The government is still shut down, but in Oklahoma, traffic at food pantries is picking up.
The Food and Resource Center of South Central Oklahoma, which serves Love, Carter, Murray and Johnston Counties, averages about 1,475 families a month. Executive Director James Rosson said centers like his throughout the state are planning ahead, anticipating furloughed federal employees and their families will need extra support.
“We stand ready to help anybody who’s been effected, so that’s not a problem,” Rosson said. “It’s more a capacity thing, in case they get really overwhelmed and need to send people to other places. It’s a long drive, but we’ll give them a lot of groceries.”
The majority of food at the center comes from the main hub in Oklahoma City. Rosson said in this part of the state, there aren’t as many federal employees to begin with, and the impact isn’t as heavy as other areas. Lawton, on the other hand, has many more that are employed at Fort Sill and are going without pay.

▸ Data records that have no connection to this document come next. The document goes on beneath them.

Computed values

CsGaSe2 (cesium gallium selenide) [C2/c] by hybrid DFT (HSE06) -> calculated VBM–CBM gap 3.51 eV
Nd3HO4 [Pmma] by hybrid DFT (HSE06) (remark: 4f levels left out) -> calculated VBM–CBM gap 2.94 eV
SrB2O3F2 [P21] by hybrid DFT (HSE06) -> calculated VBM–CBM gap 8.90 eV
PdBr2 (palladium bromide) [C2/m] by hybrid DFT (HSE06) -> calculated VBM–CBM gap 1.68 eV
Ca2BeN2 [I4/mmm] by DFT (r2SCAN) -> calculated VBM–CBM gap 1.47 eV
Lu2Ba3O5Cl2 [I4/mmm] by hybrid DFT (HSE06) -> calculated VBM–CBM gap 5.18 eV
LaTaRu4Ge3 [I4mm] by DFT (r2SCAN) -> calculated VBM–CBM gap 0.00 eV
Sr2HfO4 (strontium hafnium oxide) [Cmce] by hybrid DFT (HSE06) -> calculated VBM–CBM gap 5.48 eV
Na4SiO4 [P-43n] by hybrid DFT (HSE06) -> calculated VBM–CBM gap 5.46 eV
ScTaBe2B2 (scandium tantalum beryllium boride) [P63/mmc] by DFT (r2SCAN) -> calculated VBM–CBM gap 0.00 eV
BeMgSiC2 [P3m1] by DFT (r2SCAN) -> calculated VBM–CBM gap 1.69 eV
powellite (MoCaO4) by r2SCANh -> calculated VBM–CBM gap 4.73 eV; vs experimental value: band gap = 4.76 eV (single crystal, optical absorption edge)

Computed values

Crystal & Space group & Case & Theory & Remark & Result \\
\hline
CoIrGeSi & P2$_{1}$ & - & GGA-PBE & - & bulk modulus B$_{0}$ 168 GPa \\
FeB-type TiSi & - & (100) slab, film 9.8 angstroms in thickness & GGA-PBE & - & work function 2.98 eV \\
MgSiO$_{3}$ & C2/m & (100) slab, film 12.6 angstroms in thickness & LAK & doubtful: it includes the strain energy of another functional's geometry & surface energy per unit area 0.37 J/m² \\
InGa2Se3 & Cm & sheet, 2 layers & r2SCAN+D3(BJ) & - & theoretical E$_{g}$^dir 1.708 eV \\
intermetallic YTi$_{2}$Ga$_{4}$ & I4/mmm & - & r²SCAN & - & density of electronic states g(E) within roughly 0.4 eV on either side of the Fermi level 0.724 states/eV per atom \\
Cd2MnS3 & Imm2 & (010) surface, 18.1 Å film & GGA-PBEsol & - & largest local spin magnetic moment μ$_{spin}$ 4.111 μB \\
InGa2Al2As5 & R3m & (11-20) surface, 6.2 Å film & r²SCAN & - & E$_{vac}$ − E$_{CBM}$ 4.75 eV \\
ordered In$_{0.5}$Ga$_{0.5}$S$_{0.5}$Se$_{0.5}$ & R3m & isolated sheet, 1L & PBE+D3 & - & theoretical band-gap energy 1.79 eV \\
perovskite MgKH$_{3}$ & - & neutral vacancy on the Mg sublattice, supercell of 40 atoms & WC & doubtful: the moment doesn't fit the electron count, so bands are partly filled on this k-mesh & total spin moment per cell 0.918 μB; largest local spin magnetic moment μ$_{spin}$ 0.040 μB \\
lead mercury selenide (PbHgSe$_{2}$) & R3m & isolated sheet, 1L & PBEsol+D3 & doubtful & E$_{vac}$ − E$_{CBM}$ 5.33 eV \\
barium sodium sulfide (BaNa$_{2}$S$_{2}$) & P$\bar{3}$m1 & neutral vacancy on the Na sublattice, supercell of 30 atoms & r²SCAN & - & total spin moment per cell 0.973 μB; largest local spin magnetic moment μ$_{spin}$ 0.078 μB \\
PbRuO4 & P-421m & (100) surface, 7.1 Å film & GGA-PBEsol & - & work function 5.32 eV \\
intermetallic Co$_{3}$Ir & P6$_{3}$/mmc & (0001) slab, film 4.1 angstroms in thickness & GGA-PBE & - & total magnetic moment per atom 1.54 μB per atom \\
magnesium cobalt oxide (MgCo$_{3}$O$_{4}$) & P2/m & Al on the Co site (site 1 of 2), 1-in-12 replacement & GGA-PBEsol & - & energy of substitution -4.42 eV \\
ilmenite-type ZnGeO3 & R-3 & neutral Zn-on-Ge antisite, 40-atom cell, from the pure elements & PET-OMat-S (machine-learned potential) & - & formation energy E$_{f}$ 3.98 eV \\
lanthanum yttrium selenide (LaY$_{2}$Se$_{3}$) & Immm & - & AM05 & - & density of electronic states g(E) within roughly 0.4 eV on either side of the Fermi level 0.513 states/eV per atom \\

Simulation summary

Q: What does DFT-PBEsol give for a (110) slab of CoNiCu [I4mm, No. 107] (3.5 Å thick film)?
A: The net magnetization is 0.80 Bohr magnetons per atom.

Q: What does DFT-PBEsol give for a (100) slab of La2Co2O3Se2 [I4/mmm, No. 139] (4.0 Å thick film) (remark: not the ground state)?
A: The net magnetization is 0.50 Bohr magnetons per atom.

Q: What does DFT (LDA) give for CoCu2 [I4/mmm, No. 139]?
A: The net magnetization is 0.49 Bohr magnetons per atom.

Task: estimate the DFT-r2SCAN result for a (0001)-oriented film of Mn3Sn (t ≈ 8 Å, outermost Mn atoms replaced with Fe).
Answer: net magnetization 1.99 Bohr magnetons per atom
TlReS4 (I41/amd)
functional: HSE06@PBE
calculated smallest direct gap: 1.858 eV

ordered W0.25Mo0.75S2 (No. 44), +2.4% equibiaxial strain in (010), other strain components zero
functional: PBE+D3(BJ)
hole mass (harmonic mean over directions): 0.635 m_e
energy relative to the unstrained cell: 17.00 meV/atom
mean in-plane stress, positive in tension: 6.424 GPa

InF3 (No. 221)
functional: r²SCAN
remark: doubtful
hole mass (harmonic mean over directions): 3.115 m_e

Ni5Lu (No. 191), uniaxial ε_[1-100] = +2%, ε⊥ = 0
functional: GGA-PBE
net moment: 0.26 μB per atom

Calculated properties

When CHfN5V5 (P3m1) is calculated with GFN1-xTB (tight binding) (remark: without LO-TO splitting), the highest zone-center phonon frequency is 563 cm⁻¹. We ran PBEsol on CNZr3 (R-3) (remark: without LO-TO splitting) and found that its highest zone-center phonon frequency is 574 cm⁻¹. We ran PET-MAD-S 1.6 (machine-learned potential) on Ti3W4 (Fmmm) (remark: without LO-TO splitting) and found that its highest zone-center phonon frequency is 213 cm⁻¹. We ran r2SCAN on CuPt-ordered GaAlAs2 (R3m) (remark: without LO-TO splitting) and found that its highest zone-center phonon frequency is 364 cm⁻¹. When Ge3Si (P3m1) is calculated with PBE (remark: without LO-TO splitting), the highest zone-center phonon frequency is 379 cm⁻¹. We ran PBE on TiMoN2 (P63/mmc) (remark: without LO-TO splitting) and found that its highest zone-center phonon frequency is 596 cm⁻¹. Measurements on HgS (P3221) find a highest zone-centre phonon of 342 cm⁻¹ (Raman and infrared spectroscopy). We ran PBE on HgS (P3_221) (remark: without LO-TO splitting) and found that its highest zone-center phonon frequency is 340 cm⁻¹. When Al4As3P (Amm2) is calculated with GFN1-xTB (tight binding) (remark: without LO-TO splitting), the highest zone-center phonon frequency is 393 cm⁻¹. When Cd5S3Se2 (R3m) (+1% equibiaxial strain in (0001)) is calculated with PBEsol (remark: without LO-TO splitting), the highest zone-center phonon frequency is 286 cm⁻¹. We ran PET-OMAD-S (machine-learned potential) on InMo3S3 (P6_3/m) (remark: without LO-TO splitting) and found that its highest zone-center phonon frequency is 358 cm⁻¹. We ran optB88-vdW on SiTa (P6_3/mmc) (at a pressure of 1.5 GPa) (remark: without LO-TO splitting) and found that its highest zone-center phonon frequency is 456 cm⁻¹. We ran EAM (force field) on Co4Pd3Ni (Amm2) (remark: without LO-TO splitting) and found that its highest zone-center phonon frequency is 269 cm⁻¹.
According to r2SCAN+rVV10, trigonal Am2 I6 Tl1 [P3̄1m, #162] has a formation enthalpy of -1.32 eV/atom.

According to r2SCAN+rVV10, K3La3PaS8 [R-3m] has a me* (∥ ab) of 1.3 m_0 and a c-axis electron effective mass of 1.2 m_0.

At the r2SCAN+rVV10 level, Cs3TmY2Te6 [C2/m] shows an atomic volume of 38.5 A^3/atom.

According to r2SCAN meta-GGA, tetragonal In1 Mg14 Sn1 [P4/mmm, #123] has a CIELAB lightness L* of 94, an a* coordinate in CIELAB color space of 0.00, a CIELAB b* of 0.00 and a chroma in the CIE L*a*b* colour space of 0.00.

Computed values

compound  case  method  remark  energy of the proposed path's top above the adsorbed reactant [eV]
Ir(cyclo[C(CHCH$_3$)CHCHCHCH])(chd)* dissociation on Ir(211) (forming Ir(chd)* + cyclo[C(CHCH$_3$)CHCHCHCH]*)  chd: 1,3-cyclohexadiene  r2SCAN+rVV10//rev-vdW-DF2  the same calculation in rev-vdW-DF2 missed its lab check; an earlier saddle may be higher; no saddle, and the path may rise further  0.17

“There’s a ton of federal employees,” Rosson said. “The [center] over there is getting hammered.”
Rosson said the center is waiving certain income requirements and paperwork for people who are being effected by the shutdown.
“Just come shop,” Rosson said. “We’ll give them 90 pounds of groceries, a couple hundred dollars’ worth. That’s the best thing we can do.”
The center in Ardmore is one of many throughout the state that partner with the Regional Food Bank in Oklahoma City. He said the centers are staying in contact with one another and ready to lend help to the locations with a higher volume of visitors.
“If that has to happen, it’ll happen,” Rosson said.
More federal employers call larger cities like Oklahoma City home. Robson said if the shutdown were to drag out longer, centers in those cities might start sending people to Ardmore and surrounding locations.
“Just come shop, we’ll get them fixed up,” Rosson said. “That’s what’s going on with all the food banks. We’re just telling people ‘let us help you.’”
The center is funded through grants and donations, which means they will continue to operate throughout the shutdown.
“In an event like this, it’s kind of all bets are off,” Rosson said. “We’re going to help the people that need to be helped.”
Rosson said he anticipates demand will climb steadily the longer the shutdown — now the longest in American history — wears on.
“It depends on how long this thing goes,” Rosson said. “As of today, we’re okay, but in a couple of weeks they won’t be. The employees and us.”